> PROMPT
Among the entries below, find the line with "B -1.214 2.066 47.057", then quote it and each following line up to and including the line with "B -1.215 -0.492 13.494", and nothing else.

> DATA EXCERPTS
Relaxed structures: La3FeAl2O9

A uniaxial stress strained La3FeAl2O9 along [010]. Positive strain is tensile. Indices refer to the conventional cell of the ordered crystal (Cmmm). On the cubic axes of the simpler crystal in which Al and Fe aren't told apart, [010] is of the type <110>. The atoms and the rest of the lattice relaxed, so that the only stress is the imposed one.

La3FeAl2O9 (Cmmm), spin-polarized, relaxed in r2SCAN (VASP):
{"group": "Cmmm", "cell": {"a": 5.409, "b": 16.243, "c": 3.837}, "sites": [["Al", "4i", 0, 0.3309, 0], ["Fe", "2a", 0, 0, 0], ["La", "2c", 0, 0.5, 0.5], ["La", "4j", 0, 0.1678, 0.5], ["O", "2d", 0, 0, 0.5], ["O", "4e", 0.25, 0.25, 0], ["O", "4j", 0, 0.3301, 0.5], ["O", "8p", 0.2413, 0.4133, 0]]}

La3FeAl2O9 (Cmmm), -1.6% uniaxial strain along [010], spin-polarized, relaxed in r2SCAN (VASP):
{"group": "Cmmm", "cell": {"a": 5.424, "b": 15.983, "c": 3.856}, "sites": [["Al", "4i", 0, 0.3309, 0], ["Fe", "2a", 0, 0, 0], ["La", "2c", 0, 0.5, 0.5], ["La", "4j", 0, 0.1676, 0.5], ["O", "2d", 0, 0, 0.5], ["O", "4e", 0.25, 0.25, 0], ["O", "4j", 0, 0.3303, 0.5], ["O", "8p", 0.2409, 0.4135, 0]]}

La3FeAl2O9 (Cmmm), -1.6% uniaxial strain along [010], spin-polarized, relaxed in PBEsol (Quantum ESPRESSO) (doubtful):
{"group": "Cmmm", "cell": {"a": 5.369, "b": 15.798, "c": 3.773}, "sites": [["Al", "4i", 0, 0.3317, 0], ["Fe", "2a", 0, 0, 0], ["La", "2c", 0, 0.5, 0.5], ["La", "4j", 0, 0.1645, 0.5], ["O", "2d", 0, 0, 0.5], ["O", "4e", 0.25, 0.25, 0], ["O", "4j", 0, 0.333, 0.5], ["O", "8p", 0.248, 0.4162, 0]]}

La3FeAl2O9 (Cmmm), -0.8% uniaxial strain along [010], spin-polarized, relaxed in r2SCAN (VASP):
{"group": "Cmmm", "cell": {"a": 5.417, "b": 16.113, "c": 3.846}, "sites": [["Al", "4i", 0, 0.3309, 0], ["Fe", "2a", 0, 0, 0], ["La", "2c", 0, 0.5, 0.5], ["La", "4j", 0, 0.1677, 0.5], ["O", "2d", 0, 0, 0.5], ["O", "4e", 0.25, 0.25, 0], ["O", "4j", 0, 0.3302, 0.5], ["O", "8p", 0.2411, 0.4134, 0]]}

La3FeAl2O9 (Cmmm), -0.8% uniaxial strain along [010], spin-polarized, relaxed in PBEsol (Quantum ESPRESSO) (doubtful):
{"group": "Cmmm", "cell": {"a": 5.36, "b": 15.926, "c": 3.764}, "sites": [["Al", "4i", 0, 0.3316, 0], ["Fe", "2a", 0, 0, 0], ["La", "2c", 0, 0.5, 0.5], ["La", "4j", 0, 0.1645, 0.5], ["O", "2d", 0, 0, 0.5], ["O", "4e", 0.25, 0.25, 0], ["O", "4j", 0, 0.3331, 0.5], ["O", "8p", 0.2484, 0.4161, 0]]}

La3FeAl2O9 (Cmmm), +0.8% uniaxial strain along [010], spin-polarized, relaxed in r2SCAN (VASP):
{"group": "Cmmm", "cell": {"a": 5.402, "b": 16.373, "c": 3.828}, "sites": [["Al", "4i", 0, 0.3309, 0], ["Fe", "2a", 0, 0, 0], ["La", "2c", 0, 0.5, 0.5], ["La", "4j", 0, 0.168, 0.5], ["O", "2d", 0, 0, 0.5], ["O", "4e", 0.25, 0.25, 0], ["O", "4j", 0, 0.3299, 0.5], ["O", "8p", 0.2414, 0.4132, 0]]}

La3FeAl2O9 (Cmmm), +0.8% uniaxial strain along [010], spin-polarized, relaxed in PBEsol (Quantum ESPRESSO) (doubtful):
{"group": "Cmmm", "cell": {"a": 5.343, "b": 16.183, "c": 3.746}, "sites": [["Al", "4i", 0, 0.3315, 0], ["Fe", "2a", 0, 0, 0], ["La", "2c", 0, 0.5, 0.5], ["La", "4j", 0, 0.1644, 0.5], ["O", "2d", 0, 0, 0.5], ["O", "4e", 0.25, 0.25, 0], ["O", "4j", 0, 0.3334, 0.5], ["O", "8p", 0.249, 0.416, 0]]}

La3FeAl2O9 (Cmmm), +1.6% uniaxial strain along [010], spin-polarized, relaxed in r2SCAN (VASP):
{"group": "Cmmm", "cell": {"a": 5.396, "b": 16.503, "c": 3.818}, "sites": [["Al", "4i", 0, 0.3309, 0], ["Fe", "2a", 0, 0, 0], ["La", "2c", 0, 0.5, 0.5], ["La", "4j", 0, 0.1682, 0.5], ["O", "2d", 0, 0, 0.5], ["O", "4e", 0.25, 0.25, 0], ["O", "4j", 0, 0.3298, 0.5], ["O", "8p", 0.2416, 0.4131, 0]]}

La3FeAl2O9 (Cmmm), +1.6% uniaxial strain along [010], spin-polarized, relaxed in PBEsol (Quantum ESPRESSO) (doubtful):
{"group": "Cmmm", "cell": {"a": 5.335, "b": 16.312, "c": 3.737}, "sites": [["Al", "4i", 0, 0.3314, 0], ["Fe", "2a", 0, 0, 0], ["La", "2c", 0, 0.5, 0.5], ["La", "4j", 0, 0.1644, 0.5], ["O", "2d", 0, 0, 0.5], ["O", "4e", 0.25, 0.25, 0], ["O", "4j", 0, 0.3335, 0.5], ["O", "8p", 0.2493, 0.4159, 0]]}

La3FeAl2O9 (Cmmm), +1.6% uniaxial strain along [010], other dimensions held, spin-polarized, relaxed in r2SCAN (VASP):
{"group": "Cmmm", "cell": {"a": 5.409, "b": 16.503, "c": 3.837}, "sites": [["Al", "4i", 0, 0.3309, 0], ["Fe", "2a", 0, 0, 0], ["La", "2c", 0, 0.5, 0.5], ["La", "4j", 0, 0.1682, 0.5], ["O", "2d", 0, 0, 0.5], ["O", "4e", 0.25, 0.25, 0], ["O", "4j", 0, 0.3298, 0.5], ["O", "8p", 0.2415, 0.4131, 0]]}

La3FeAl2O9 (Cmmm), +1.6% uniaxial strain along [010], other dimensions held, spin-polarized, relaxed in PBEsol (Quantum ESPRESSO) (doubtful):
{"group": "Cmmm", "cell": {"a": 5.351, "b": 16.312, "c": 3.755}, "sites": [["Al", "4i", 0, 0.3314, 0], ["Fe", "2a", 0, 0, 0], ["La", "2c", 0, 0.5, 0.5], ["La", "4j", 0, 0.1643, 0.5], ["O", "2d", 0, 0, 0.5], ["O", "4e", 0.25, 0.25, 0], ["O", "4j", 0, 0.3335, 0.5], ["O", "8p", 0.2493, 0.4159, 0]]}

---

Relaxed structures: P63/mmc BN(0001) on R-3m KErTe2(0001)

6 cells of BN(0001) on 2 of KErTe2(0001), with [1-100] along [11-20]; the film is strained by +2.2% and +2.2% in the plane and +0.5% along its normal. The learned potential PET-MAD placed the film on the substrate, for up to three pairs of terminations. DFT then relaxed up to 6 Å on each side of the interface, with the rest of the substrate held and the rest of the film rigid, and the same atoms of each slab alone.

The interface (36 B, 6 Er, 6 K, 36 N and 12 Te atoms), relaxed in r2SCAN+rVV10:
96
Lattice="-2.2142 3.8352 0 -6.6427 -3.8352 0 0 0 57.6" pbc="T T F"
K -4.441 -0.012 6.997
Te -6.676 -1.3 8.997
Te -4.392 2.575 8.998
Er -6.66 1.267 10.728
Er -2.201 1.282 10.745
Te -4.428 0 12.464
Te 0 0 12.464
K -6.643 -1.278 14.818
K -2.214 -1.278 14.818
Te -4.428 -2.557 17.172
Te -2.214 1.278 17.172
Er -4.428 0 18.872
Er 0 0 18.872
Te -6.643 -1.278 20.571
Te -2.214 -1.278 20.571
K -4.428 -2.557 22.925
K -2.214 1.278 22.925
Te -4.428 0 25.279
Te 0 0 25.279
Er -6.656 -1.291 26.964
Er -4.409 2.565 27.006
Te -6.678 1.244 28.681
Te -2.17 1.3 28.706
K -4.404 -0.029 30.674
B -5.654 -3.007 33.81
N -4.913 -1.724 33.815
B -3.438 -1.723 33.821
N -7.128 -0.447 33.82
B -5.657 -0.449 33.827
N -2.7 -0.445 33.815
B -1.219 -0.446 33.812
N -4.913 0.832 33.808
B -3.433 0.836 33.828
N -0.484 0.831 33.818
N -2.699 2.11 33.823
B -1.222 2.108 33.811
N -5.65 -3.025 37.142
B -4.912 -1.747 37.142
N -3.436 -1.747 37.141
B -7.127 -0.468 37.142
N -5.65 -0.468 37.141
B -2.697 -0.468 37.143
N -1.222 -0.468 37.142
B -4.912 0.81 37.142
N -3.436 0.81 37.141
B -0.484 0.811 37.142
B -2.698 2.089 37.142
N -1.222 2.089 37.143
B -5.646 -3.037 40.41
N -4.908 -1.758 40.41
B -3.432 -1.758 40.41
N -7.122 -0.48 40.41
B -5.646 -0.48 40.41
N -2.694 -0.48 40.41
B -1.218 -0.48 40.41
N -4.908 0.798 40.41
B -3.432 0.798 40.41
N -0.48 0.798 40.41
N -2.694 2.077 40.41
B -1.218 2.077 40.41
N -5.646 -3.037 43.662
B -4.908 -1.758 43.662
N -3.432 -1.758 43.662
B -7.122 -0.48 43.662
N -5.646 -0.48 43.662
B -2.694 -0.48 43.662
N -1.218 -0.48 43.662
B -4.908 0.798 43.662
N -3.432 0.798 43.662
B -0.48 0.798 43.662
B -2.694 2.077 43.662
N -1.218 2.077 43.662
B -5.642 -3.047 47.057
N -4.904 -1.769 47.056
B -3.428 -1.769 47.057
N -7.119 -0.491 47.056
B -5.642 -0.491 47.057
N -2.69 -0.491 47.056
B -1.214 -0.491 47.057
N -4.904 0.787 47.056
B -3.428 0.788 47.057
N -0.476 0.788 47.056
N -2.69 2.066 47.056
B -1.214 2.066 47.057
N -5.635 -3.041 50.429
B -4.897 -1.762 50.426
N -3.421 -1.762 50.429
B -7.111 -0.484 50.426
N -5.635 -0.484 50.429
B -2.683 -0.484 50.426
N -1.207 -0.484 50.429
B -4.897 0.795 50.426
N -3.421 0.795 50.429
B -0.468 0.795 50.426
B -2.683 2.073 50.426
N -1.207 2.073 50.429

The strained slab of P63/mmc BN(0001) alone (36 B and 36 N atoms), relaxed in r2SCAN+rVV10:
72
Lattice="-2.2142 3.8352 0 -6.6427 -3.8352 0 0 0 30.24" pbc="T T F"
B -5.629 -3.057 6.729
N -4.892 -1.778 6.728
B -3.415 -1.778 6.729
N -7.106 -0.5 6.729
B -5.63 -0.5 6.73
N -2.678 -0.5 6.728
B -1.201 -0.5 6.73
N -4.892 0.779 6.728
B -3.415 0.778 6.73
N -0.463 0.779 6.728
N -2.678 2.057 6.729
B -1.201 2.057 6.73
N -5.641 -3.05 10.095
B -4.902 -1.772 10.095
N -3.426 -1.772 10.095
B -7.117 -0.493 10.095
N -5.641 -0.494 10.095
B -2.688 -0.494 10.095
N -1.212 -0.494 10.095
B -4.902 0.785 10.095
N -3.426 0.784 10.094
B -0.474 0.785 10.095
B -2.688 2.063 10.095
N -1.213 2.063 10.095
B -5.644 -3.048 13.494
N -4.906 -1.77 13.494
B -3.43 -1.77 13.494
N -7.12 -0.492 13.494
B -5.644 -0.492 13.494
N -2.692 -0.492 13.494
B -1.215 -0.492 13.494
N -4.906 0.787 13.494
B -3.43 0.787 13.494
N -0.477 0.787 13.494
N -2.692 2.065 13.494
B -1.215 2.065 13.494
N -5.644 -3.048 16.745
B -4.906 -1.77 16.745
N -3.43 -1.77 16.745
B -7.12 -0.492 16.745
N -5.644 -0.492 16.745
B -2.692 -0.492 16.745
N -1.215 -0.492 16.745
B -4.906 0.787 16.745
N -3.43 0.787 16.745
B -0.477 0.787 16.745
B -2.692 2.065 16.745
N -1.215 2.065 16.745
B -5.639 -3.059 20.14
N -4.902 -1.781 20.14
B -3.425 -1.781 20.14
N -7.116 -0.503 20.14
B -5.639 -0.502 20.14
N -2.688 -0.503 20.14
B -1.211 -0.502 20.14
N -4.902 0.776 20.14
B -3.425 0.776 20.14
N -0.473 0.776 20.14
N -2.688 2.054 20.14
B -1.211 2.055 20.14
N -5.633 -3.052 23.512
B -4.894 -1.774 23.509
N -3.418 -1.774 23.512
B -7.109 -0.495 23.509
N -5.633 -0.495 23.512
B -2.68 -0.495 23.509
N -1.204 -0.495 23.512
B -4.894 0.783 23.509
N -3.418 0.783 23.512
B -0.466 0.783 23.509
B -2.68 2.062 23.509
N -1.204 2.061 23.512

--

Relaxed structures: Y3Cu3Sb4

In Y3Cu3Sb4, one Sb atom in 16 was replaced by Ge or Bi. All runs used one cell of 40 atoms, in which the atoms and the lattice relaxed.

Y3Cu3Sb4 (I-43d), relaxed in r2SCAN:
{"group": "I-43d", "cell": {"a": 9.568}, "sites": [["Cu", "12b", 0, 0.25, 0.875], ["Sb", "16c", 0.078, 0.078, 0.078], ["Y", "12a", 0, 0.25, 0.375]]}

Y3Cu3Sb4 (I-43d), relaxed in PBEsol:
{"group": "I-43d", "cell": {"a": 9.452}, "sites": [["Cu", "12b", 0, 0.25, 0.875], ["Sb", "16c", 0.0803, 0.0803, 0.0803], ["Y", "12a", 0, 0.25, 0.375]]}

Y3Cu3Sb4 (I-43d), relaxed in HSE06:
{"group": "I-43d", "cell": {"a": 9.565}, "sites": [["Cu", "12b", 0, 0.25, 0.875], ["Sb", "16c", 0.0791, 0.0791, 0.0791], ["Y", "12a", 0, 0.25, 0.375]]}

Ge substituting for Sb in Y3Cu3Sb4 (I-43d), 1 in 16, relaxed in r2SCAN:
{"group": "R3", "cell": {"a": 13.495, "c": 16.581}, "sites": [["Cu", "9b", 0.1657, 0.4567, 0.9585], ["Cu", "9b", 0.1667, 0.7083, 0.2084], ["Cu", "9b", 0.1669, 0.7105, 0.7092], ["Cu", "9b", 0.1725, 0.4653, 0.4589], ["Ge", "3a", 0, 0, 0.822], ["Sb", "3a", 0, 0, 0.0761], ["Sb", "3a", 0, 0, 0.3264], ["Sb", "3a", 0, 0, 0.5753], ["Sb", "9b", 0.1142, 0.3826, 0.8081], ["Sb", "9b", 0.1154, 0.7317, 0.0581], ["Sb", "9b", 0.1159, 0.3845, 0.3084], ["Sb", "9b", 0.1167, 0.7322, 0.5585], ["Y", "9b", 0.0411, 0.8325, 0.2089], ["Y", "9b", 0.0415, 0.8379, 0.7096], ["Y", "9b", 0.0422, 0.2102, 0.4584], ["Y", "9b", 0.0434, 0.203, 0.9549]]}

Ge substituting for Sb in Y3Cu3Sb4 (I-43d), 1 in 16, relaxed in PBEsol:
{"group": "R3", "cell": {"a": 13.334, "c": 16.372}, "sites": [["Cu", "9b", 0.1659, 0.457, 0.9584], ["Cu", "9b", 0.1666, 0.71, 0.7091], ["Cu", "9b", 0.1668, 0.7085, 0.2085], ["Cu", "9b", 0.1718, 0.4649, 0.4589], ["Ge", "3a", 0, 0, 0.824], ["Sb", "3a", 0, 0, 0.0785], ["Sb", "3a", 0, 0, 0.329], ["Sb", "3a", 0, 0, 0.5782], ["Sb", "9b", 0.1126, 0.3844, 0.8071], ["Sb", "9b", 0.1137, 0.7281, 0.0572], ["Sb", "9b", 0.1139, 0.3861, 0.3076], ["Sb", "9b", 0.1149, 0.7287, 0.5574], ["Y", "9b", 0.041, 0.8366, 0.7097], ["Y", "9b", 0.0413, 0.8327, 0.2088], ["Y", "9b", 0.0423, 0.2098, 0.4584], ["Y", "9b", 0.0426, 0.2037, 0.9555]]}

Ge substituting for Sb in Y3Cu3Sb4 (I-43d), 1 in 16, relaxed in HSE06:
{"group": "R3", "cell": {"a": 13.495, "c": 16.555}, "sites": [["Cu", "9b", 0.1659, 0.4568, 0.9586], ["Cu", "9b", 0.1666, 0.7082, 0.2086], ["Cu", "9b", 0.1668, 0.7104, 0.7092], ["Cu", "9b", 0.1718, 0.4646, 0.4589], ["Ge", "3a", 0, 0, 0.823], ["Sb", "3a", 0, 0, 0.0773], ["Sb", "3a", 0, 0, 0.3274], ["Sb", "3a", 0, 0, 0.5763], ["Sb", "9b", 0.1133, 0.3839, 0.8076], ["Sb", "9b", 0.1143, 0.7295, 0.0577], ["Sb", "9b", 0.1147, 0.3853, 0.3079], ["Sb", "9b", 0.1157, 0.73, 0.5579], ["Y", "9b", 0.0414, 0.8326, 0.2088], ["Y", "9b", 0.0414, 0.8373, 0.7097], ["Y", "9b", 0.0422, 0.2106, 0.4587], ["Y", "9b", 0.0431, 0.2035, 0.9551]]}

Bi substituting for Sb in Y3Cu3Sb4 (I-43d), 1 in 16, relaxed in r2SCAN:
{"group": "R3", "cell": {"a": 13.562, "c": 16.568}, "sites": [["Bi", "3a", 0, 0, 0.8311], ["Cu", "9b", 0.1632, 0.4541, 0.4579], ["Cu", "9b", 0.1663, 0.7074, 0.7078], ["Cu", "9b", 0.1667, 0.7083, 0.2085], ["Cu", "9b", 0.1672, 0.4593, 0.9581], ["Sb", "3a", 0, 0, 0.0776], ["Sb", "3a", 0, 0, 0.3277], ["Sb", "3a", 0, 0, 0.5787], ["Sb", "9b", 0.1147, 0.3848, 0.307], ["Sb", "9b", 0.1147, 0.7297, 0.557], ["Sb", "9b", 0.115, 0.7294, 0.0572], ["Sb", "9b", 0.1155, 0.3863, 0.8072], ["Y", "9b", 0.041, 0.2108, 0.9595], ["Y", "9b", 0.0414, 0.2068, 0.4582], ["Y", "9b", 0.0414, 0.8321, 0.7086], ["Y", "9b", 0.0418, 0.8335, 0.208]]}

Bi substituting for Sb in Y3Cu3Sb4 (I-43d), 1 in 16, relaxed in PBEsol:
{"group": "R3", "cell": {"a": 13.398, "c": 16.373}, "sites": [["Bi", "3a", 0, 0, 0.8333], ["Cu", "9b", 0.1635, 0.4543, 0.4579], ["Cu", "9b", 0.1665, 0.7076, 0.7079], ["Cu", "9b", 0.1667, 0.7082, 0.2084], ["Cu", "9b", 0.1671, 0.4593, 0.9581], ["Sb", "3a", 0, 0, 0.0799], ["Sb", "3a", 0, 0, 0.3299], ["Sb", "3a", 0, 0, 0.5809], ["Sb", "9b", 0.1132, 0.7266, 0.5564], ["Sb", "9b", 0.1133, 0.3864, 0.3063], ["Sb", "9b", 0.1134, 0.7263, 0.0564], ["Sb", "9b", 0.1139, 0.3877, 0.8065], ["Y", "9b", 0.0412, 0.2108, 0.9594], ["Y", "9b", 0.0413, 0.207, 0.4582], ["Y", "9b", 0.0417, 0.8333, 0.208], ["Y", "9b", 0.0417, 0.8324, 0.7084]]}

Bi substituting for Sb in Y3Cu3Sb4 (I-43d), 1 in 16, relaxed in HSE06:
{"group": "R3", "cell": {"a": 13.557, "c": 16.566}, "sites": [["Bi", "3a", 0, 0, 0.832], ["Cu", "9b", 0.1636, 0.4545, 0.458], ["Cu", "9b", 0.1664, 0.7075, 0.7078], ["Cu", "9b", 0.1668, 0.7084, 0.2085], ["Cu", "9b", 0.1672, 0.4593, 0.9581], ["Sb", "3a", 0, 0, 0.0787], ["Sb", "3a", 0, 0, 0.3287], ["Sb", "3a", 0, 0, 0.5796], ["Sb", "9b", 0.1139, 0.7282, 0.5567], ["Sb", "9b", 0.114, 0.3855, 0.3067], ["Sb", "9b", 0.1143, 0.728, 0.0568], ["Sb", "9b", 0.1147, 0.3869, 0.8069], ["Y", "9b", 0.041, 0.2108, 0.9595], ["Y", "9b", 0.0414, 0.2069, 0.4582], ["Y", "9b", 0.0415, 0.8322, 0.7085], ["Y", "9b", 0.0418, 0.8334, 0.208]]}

> EXPECTED ANSWER
B -1.214 2.066 47.057
N -5.635 -3.041 50.429
B -4.897 -1.762 50.426
N -3.421 -1.762 50.429
B -7.111 -0.484 50.426
N -5.635 -0.484 50.429
B -2.683 -0.484 50.426
N -1.207 -0.484 50.429
B -4.897 0.795 50.426
N -3.421 0.795 50.429
B -0.468 0.795 50.426
B -2.683 2.073 50.426
N -1.207 2.073 50.429

The strained slab of P63/mmc BN(0001) alone (36 B and 36 N atoms), relaxed in r2SCAN+rVV10:
72
Lattice="-2.2142 3.8352 0 -6.6427 -3.8352 0 0 0 30.24" pbc="T T F"
B -5.629 -3.057 6.729
N -4.892 -1.778 6.728
B -3.415 -1.778 6.729
N -7.106 -0.5 6.729
B -5.63 -0.5 6.73
N -2.678 -0.5 6.728
B -1.201 -0.5 6.73
N -4.892 0.779 6.728
B -3.415 0.778 6.73
N -0.463 0.779 6.728
N -2.678 2.057 6.729
B -1.201 2.057 6.73
N -5.641 -3.05 10.095
B -4.902 -1.772 10.095
N -3.426 -1.772 10.095
B -7.117 -0.493 10.095
N -5.641 -0.494 10.095
B -2.688 -0.494 10.095
N -1.212 -0.494 10.095
B -4.902 0.785 10.095
N -3.426 0.784 10.094
B -0.474 0.785 10.095
B -2.688 2.063 10.095
N -1.213 2.063 10.095
B -5.644 -3.048 13.494
N -4.906 -1.77 13.494
B -3.43 -1.77 13.494
N -7.12 -0.492 13.494
B -5.644 -0.492 13.494
N -2.692 -0.492 13.494
B -1.215 -0.492 13.494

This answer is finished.